The International Monetary Fund on Tuesday boosted its growth forecast for the United States to 7.0% in 2021, up from its 6.4% forecast in April, which would represent the strongest performance since 1984. 

The report from the U.S. Energy Information Administration on Wednesday was also constructive, with crude inventories dropping by over 4 million barrels last week, falling to their lowest level since January 2020 and resuming their downward trend after last week’s surprise build.

Additionally, Royal Dutch Shell (LON: RDSa ), Europe’s largest oil and gas producer, and TotalEnergies (PA: TTEF ) both announced plans to return significant returns to their shareholders, indicating confidence that they can maintain the current substantial profits while also suggesting that they will see little need to increase output in the coming months.

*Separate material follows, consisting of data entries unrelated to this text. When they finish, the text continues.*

Calculated properties

Interstitial C in β-Si3N4 (space group P63/m) (net spin 2 μB at charge 0 and 1 μB at charge -1) was studied in r²SCAN (remark: such energies were too low in their lab check), where its vertical transition energy for radiative electron capture, initial charge state 0 equals 1.85 eV, its E_abs for electron photoemission to the conduction band from q = -1 (vertical) equals 4.55 eV, its photon energy of vertical emission on hole capture at charge -1, if radiative equals 0.44 eV and its vertical excitation energy from the VBM to the defect level, initial charge state 0 equals 3.14 eV. Within r²SCAN, an Al_Si-V_Si pair in elemental silicon (net spin moment: 2 μB for charge -1, 1 μB for charge -2) (remark: the spin is unsure; it has rearranged away from the named sites; such energies were too low in their lab check) is found to have a vertical transition energy for radiative electron capture, initial charge state -1 of 0.06 eV, an E_abs for electron photoemission to the conduction band from q = -2 (vertical) of 0.12 eV, a photon energy of vertical emission on hole capture at charge -2, if radiative of 0.65 eV and a vertical excitation energy from the VBM to the defect level, initial charge state -1 of 0.72 eV. Within DD-r²SCAN, a N_O-H_i pair in monoclinic hafnium(IV) oxide (space group #14) (O site in a shell of 3 Hf, mean radius 2.08 Å, charge states +3 and +2 with net moments of 1 μB and 0 μB respectively, the +2 state being metastable) (remark: one charge is never the lowest (negative U); it has rearranged away from the named sites; the pair isn't bound at some charges; such values missed their lab check) is found to have a vertical transition energy for radiative electron capture, initial charge state +3 of 2.78 eV and an E_abs for electron photoemission to the conduction band from q = +2 (vertical) of 5.89 eV. Within DD-r²SCAN, Hg_Si in alpha-quartz silicon(IV) oxide (net spin moment: 1 μB for charge +1, 0 μB for charge 0) (remark: it has rearranged away from the named sites; the same atoms are lower as another defect; such values missed their lab check) is found to have a vertical transition energy for radiative electron capture, initial charge state +1 of 6.83 eV, an E_abs for electron photoemission to the conduction band from q = 0 (vertical) of 9.42 eV, a photon energy of vertical emission on hole capture at charge 0, if radiative of 1.16 eV and a vertical excitation energy from the VBM to the defect level, initial charge state +1 of 3.75 eV. Within r²SCAN, S_O in monoclinic zirconium(IV) oxide (space group #14) (O site in a shell of 3 Zr, mean radius 2.09 Å, charge states +5 and +4 with net moments of 1 μB and 0 μB respectively, the +4 state being metastable) (remark: it has rearranged away from the named sites; one charge is never the lowest (negative U); an unsure charge correction; one charge would lose its carrier to a band; such energies were too low in their lab check) is found to have a vertical transition energy for radiative electron capture, initial charge state +5 of 3.14 eV. Within DD-r²SCAN, Si on Ga's site next to a vacancy of As in zinc-blende GaAs (space group F-43m) (net spin 0 μB at charge +2 and 1 μB at charge +1, in a metastable form at charge +2) (remark: one charge is never the lowest (negative U); the pair isn't bound at some charges; such values missed their lab check) is found to have a vertical transition energy for radiative electron capture, initial charge state +2 of 0.36 eV and a vertical excitation energy from the VBM to the defect level, initial charge state +2 of 0.98 eV. Rh_i in gallium mononitride (net spin moment: 1 μB for charge +2, 2 μB for charge +1) was studied in HISS (remark: such values missed their lab check), where its vertical transition energy for radiative electron capture, initial charge state +2 equals 1.38 eV, its E_abs for electron photoemission to the conduction band from q = +1 (vertical) equals 3.23 eV, its photon energy of vertical emission on hole capture at charge +1, if radiative equals 0.83 eV and its vertical excitation energy from the VBM to the defect level, initial charge state +2 equals 2.67 eV. Within DD-r²SCAN, Mo_i in 4H-carborundum (net spin moment: 3 μB for charge +3, 2 μB for charge +2) (remark: the spin is unsure; such values missed their lab check) is found to have a vertical transition energy for radiative electron capture, initial charge state +3 of 2.64 eV, an E_abs for electron photoemission to the conduction band from q = +2 (vertical) of 3.32 eV, a photon energy of vertical emission on hole capture at charge +2, if radiative of 0.18 eV and a vertical excitation energy from the VBM to the defect level, initial charge state +3 of 0.86 eV. Au_i in α-aluminum(III) oxide (space group #167) (net spin moment: 1 μB for charge 0, 0 μB for charge -1) was studied in DD-r²SCAN (remark: one charge is never the lowest (negative U); such values missed their lab check), where its vertical transition energy for radiative electron capture, initial charge state 0 equals 1.98 eV, its E_abs for electron photoemission to the conduction band from q = -1 (vertical) equals 5.44 eV, its photon energy of vertical emission on hole capture at charge -1, if radiative equals 4.71 eV and its vertical excitation energy from the VBM to the defect level, initial charge state 0 equals 8.17 eV. Within HSE, a vacancy of N in Si2N2O (space group Cmc21) (net spin 0 μB at charge +1 and 1 μB at charge 0) (remark: the same atoms are lower as another defect; such energies were too low in their lab check) is found to have a vertical transition energy for radiative electron capture, initial charge state +1 of 2.13 eV, an E_abs for electron photoemission to the conduction band from q = 0 (vertical) of 4.94 eV, a photon energy of vertical emission on hole capture at charge 0, if radiative of 1.66 eV and a vertical excitation energy from the VBM to the defect level, initial charge state +1 of 4.47 eV. V_Al in aluminium nitride (net spin moment: 2 μB for charge +1, 3 μB for charge 0) was studied in r²SCAN (remark: may be a broken-symmetry spin state; such energies were too low in their lab check), where its vertical transition energy for radiative electron capture, initial charge state +1 equals 4.17 eV and its vertical excitation energy from the VBM to the defect level, initial charge state +1 equals 0.74 eV. Within HISS, Al_La in hexagonal lanthanum sesquioxide (net spin moment: 1 μB for charge +1, 0 μB for charge 0) (remark: such values missed their lab check) is found to have a vertical transition energy for radiative electron capture, initial charge state +1 of 3.36 eV and an E_abs for electron photoemission to the conduction band from q = 0 (vertical) of 5.79 eV. As on O's site in β-Ga2O3 (space group C2/m) (on the O site with 3 Ga neighbours at a mean 1.91 Å, net spin 0 μB at charge +3 and 1 μB at charge +2, in a metastable form at charge +3) was studied in HISS (remark: it has rearranged away from the named sites; one charge is never the lowest (negative U); such values missed their lab check), where its vertical transition energy for radiative electron capture, initial charge state +3 equals 0.15 eV and its E_abs for electron photoemission to the conduction band from q = +2 (vertical) equals 4.43 eV. Within HISS, Pt_Hf in ordered Hf0.5Zr0.5O2 (space group #7) (total spin moment of 1 μB in the -1 charge state and 0 μB in the -2 charge state, with a metastable structure in the -1 charge state) (remark: such values missed their lab check) is found to have a vertical transition energy for radiative electron capture, initial charge state -1 of 2.48 eV and an E_abs for electron photoemission to the conduction band from q = -2 (vertical) of 5.02 eV. A Sb_Si-V_Ge pair in zinc-blende Si0.5Ge0.5 (space group #216) (ordered alloy, total magnetic moment 1 μB for q = 0 and 0 μB for q = -1) was studied in DD-r²SCAN (remark: the same atoms are lower as another defect; may be a broken-symmetry spin state; it has rearranged away from the named sites; a lower electronic state was found; such values missed their lab check), where its vertical transition energy for radiative electron capture, initial charge state 0 equals 0.21 eV, its E_abs for electron photoemission to the conduction band from q = -1 (vertical) equals 0.77 eV, its photon energy of vertical emission on hole capture at charge -1, if radiative equals 0.33 eV and its vertical excitation energy from the VBM to the defect level, initial charge state 0 equals 0.89 eV. A Li_Zn-V_In pair in indium gallium zinc oxide (space group #10) (cation-ordered model, 6-fold O-coordinated In site, mean neighbour distance 2.19 Å, spin moment 1 μB at charge -1 and 2 μB at charge -2, higher-energy local minimum at charge -1) was studied in r²SCAN (remark: may be a broken-symmetry spin state; one charge is never the lowest (negative U); such energies were too low in their lab check), where its vertical transition energy for radiative electron capture, initial charge state -1 equals 1.14 eV and its vertical excitation energy from the VBM to the defect level, initial charge state -1 equals 0.65 eV.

DFT results

DFT-LDA gives perovskite-type SrTiO3 in which lanthanum replaces 1 of the strontium atoms and aluminum replaces 1 of the titanium atoms in 4 formula units (lowest arrangement found, (111) film at 0% biaxial strain, space group P1, pseudocubic axes a ≤ b ≤ c) (remark: the same calculation in r2SCAN+rVV10 missed its lab check; functionals disagree on how polar it is; for one orientation of the dopants; the cell is polar, so this may be a frozen ferroelectric's response; r2SCAN+rVV10 missed a lab check of how strain shifts anatase's soft mode; omits the quantum motion that keeps real SrTiO3 non-polar) an a-axis soft-mode frequency of 94 cm^-1, a wavenumber of the soft transverse optical phonon polarised along b of 40 cm^-1, a soft-mode frequency ωs in the c direction of 175 cm^-1, a ratio of the soft-mode dielectric strength to the ionic permittivity along a of 0.18, a soft-mode fraction of the ionic dielectric constant along b of 0.16 and a fraction of the c-axis ionic permittivity due to the soft mode of 0.43.
DFT-LDA gives Nd-doped rutile TiO2 with 1 Nd replacing Ti and 1 interstitial H per 8 formula units (lowest-energy configuration found, relaxed to zero stress, space group P1, parent rutile axes with a ≤ b) (remark: the same calculation in r2SCAN+rVV10 missed its lab check; the rutile cell is partly reconstructed; the cell is polar, so this may be a frozen ferroelectric's response; undoped rutile TiO2 comes out much too soft) an a-axis soft-mode frequency of 217 cm^-1, a wavenumber of the soft transverse optical phonon polarised along b of 58 cm^-1, a soft-mode frequency ωs in the c direction of 116 cm^-1, a ratio of the soft-mode dielectric strength to the ionic permittivity along a of 0.46, a soft-mode fraction of the ionic dielectric constant along b of 0.11 and a fraction of the c-axis ionic permittivity due to the soft mode of 0.33.
r²SCAN+rVV10 gives perovskite-type SrTiO3 in which hafnium replaces 1 of the titanium atoms in 4 formula units ((110)-oriented film under -2% biaxial strain, space group P1, pseudocubic setting with a ≤ b) (remark: this method missed its lab check; for one orientation of the dopants; the cell is polar, so this may be a frozen ferroelectric's response; r2SCAN+rVV10 missed a lab check of how strain shifts anatase's soft mode; omits the quantum motion that keeps real SrTiO3 non-polar) an a-axis soft-mode frequency of 133 cm^-1, a wavenumber of the soft transverse optical phonon polarised along b of 125 cm^-1, a soft-mode frequency ωs in the c direction of 68 cm^-1, a ratio of the soft-mode dielectric strength to the ionic permittivity along a of 0.11, a soft-mode fraction of the ionic dielectric constant along b of 0.10 and a fraction of the c-axis ionic permittivity due to the soft mode of 0.87.
DFT-LDA predicts that rutile TiO2 ((111) film strained 25% of the way to the lattice of MoO2, space group C2/c, the ideal rutile cell's axes a ≤ b) (remark: the same calculation in r2SCAN+rVV10 missed its lab check; r2SCAN+rVV10 missed a lab check of how strain shifts anatase's soft mode; undoped rutile TiO2 comes out much too soft) has an a-axis soft-mode frequency of 100 cm^-1, a wavenumber of the soft transverse optical phonon polarised along b of 100 cm^-1, a soft-mode frequency ωs in the c direction of 86 cm^-1, a ratio of the soft-mode dielectric strength to the ionic permittivity along a of 0.21, a soft-mode fraction of the ionic dielectric constant along b of 0.21 and a fraction of the c-axis ionic permittivity due to the soft mode of 0.42.
DFT (PBEsol) gives perovskite CaTiO3 with 1 Zr for Ti in 8 formula units (stress-free, space group P1, pseudocubic axes a ≤ b ≤ c) (remark: the same calculation in r2SCAN+rVV10 missed its lab check; the cell is polar, so this may be a frozen ferroelectric's response) an a-axis soft-mode frequency of 84 cm^-1, a wavenumber of the soft transverse optical phonon polarised along b of 84 cm^-1, a soft-mode frequency ωs in the c direction of 79 cm^-1, a ratio of the soft-mode dielectric strength to the ionic permittivity along a of 0.33, a soft-mode fraction of the ionic dielectric constant along b of 0.33 and a fraction of the c-axis ionic permittivity due to the soft mode of 0.41.

crystal	space group	theory	result	experiment
hexagonal Cs6 S4 Si1	No. 186	GGA-PBEsol	net moment 0.00 μB per atom	-
cubic Sc2O3	Ia-3	r²SCAN	bulk modulus 182 GPa	bulk modulus = 189 GPa (powder, equation of state)
monoclinic Cu2 Ga2 S1 Se3	No. 5	r2SCAN+rVV10	net moment 0.00 μB per atom	-
orthorhombic B6 Ta5	No. 65	the Boltzmann equation for a metal (r2SCAN, scaled by Ziman's formula, with PBEsol's spin-orbit correction)	phonon-limited resistivity at 77 K by Ziman's formula in r2SCAN, with any correction for spin-orbit coupling 1.42 μΩ cm	-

Finally, the Wall Street Journal reported that the U.S. is planning a sanctions campaign against what they see as Iran’s improving capabilities for precision strikes using drones and guided missiles.

This suggests that getting Iran back into a nuclear deal and thus the lifting of sanctions against the Persian Gulf country's crude exports will be difficult to achieve, meaning that this source of supply is unlikely to return to the world market as quickly as had been seen a month ago.

“The unknown is whether the incoming president takes the same approach towards trying to reach a deal with the U.S., or if he takes a more hardline stance,” said analysts at ING, in a note.

“What is clear, is that it is taking longer than initially expected to reach a deal, and so as a result the expected increase in Iranian oil supply over 2H21 is likely to be delayed.”